While much attention has focused on how much rain will fall overall, researchers are now highlighting another concern: a growing share of that rain is coming in intense, extreme downpours rather than gentle, steady showers. This change, measured using a new metric called the Extreme Precipitation Dependency Index (EPDI), could reshape how societies manage water, crops, and infrastructure, even if climate targets are met, the study led by Mohammed Ombadi of the university, stated. The team examined global rainfall data from both observations and climate model projections.
The study indicates that, as the planet warms, extreme precipitation events are contributing an increasingly large fraction of annual rainfall. Even under scenarios consistent with the United Nations’ current mitigation goals, the proportion of total precipitation falling on very wet days could rise sharply in many regions.
For areas already experiencing volatile weather, this intensification could have serious implications for flooding, agriculture, and water management.
The researchers developed the EPDI as a way to quantify how much annual precipitation comes from the wettest five per cent of days. By comparing the amount of rain from these extreme events to total annual rainfall, the index provides a clear measure of dependence on heavy downpours, said an official statement.
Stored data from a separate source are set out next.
We ran r2SCAN on the (100) surface of TaFe2Pt (I-4m2) (5.6 Å film) and found that its net magnetization is 1.18 μB per atom.

When Rb₂CuAuCl₂Br₄ (I4/mmm, #139) is calculated with PBEsol, the E_form is -1.07 eV atom⁻¹.

When a Cs₂IrFCl₅(100) slab (I4mm, #107) (14.2 Å thick film) is calculated with r2SCAN+D3(BJ), the net magnetization is 0.11 μB per atom.

We ran r2SCAN on a Ti₃Nb₂Ru₅(101) slab (P4/mmm, #123) (9.0 Å thick film) and found that its density of electronic states g(E) within roughly 0.2 eV on either side of the Fermi level is 0.661 states/eV per atom.

When a (101) film of La2PdGa10 (about 13 Å thick (on the ordered crystal's own axes)) is calculated with PBEsol, the a is 4.378 Å, the lattice parameter b is 26.29 Å, the average nearest-neighbor distance is 2.632 Å and the thickness excluding van der Waals radii is 12.35 Å.

When a neutral vacancy on the Al sublattice (V_Al) (site 2 of 2) in Lu₃AlO₆ (R3̄, #148) (40-atom supercell, referenced to the pure elements) is calculated with MACE-MPA-0 (machine-learned potential), the defect formation enthalpy ΔH_f is 10.60 eV.

We ran r2SCAN on Sc₅RhIn₄ (P4/mmm, #123) (remark: doubtful) and found that its density of electronic states g(E) within roughly 0.2 eV on either side of the Fermi level is 0.503 states/eV per atom and its spin polarization P close to the Fermi level is 29.67 %.

We ran r2SCAN+D3(BJ) on a sheet of Cu2MoBr6 (R-3) (2 layers) and found that its vacuum work function is 5.99 eV.

We ran r2SCAN+D3(BJ) on a neutral vacancy on the S sublattice (V_S) (site 1 of 6) in HfSnPtS₆ (P3m1, #156) (cell size N_atoms = 36) and found that its avg. 1NN radial relaxation around the defect (+ outward, − inward) is 0.016 Å and its greatest distance moved by any host atom is 0.061 Å.

When Hf₄SiGe₃ (Pm3̄m, #221) is calculated with PBEsol, the density of electronic states g(E) within roughly 0.4 eV on either side of the Fermi level is 0.282 states/eV per atom, the Voigt–Reuss–Hill shear modulus is 45.84 GPa, the Young's modulus E in the Hill approximation is 122.7 GPa, the highest phonon frequency at q = 0 for the cell used in the calculation is 331.1 cm^-1, the mixing energy relative to HfSi and HfGe in the Fm3̄m structure is 1.524 meV atom⁻¹ and the Poisson's ratio (Hill) is 0.339.

When IrRh₅Pt₄ (P4/mmm, #123) is calculated with SevenNet-l3i5 (machine-learned potential), the incompressibility is 261 GPa.

When a neutral C interstitial defect (Cᵢ) in Sr₂NiCuAs₂ (P6̄m2, #187) (cell size N_atoms = 24) is calculated with LDA (remark: doubtful), the density of electronic states g(E) within roughly 0.4 eV on either side of the Fermi level is 0.369 states/eV per atom.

Observations over recent decades show that many regions are already trending toward higher EPDI values, meaning a growing reliance on extreme events for total rainfall. Climate models suggest this trend will accelerate under warming scenarios, particularly beyond 3°C of global temperature rise.
This uneven distribution of rainfall matters because it affects how water is stored, used, and absorbed by the land.
Steady rains allow soil to recharge, crops to grow consistently, and reservoirs to manage supply effectively. In contrast, concentrated downpours can overwhelm drainage systems, cause flash floods, and leave dry periods between storms.
The African Sahel, Southeast Asia, Northern Australia, and the Amazon basin are highlighted as potential hotspots for rising EPDI. In these areas, climate models project that the fraction of annual rainfall coming from extreme events could increase by 15-20 per cent under 4°C warming.
Observational data suggest that some regions are already seeing increases that outpace model projections, indicating that reality may be moving even faster than anticipated.
The uneven distribution of precipitation is further illustrated by a look at daily rainfall percentiles. The researchers found that while the wettest days are expected to become heavier, the light and moderate rainfall events may actually decline in some areas.
In practical terms, this means that farmers and water managers may face longer dry spells punctuated by intense rainstorms, a combination that complicates both irrigation planning and flood prevention.
One of the most vulnerable sectors is rain-fed agriculture, which depends entirely on natural rainfall rather than irrigation.
Using high-resolution satellite data, the team estimated that at 1.5–2°C warming, only a small fraction of rain-fed croplands (around 4-15 per cent) would experience large increases in EPDI. But at higher warming levels, the picture changes dramatically: 54 per cent of rain-fed cropland could see significant increases in extreme rainfall at 3°C, and nearly 96 per cent at 4°C.
These crops, often grown in low-income countries across Africa, Asia, and South America, may face reduced yields, higher vulnerability to flooding, and greater economic disruption, the study said.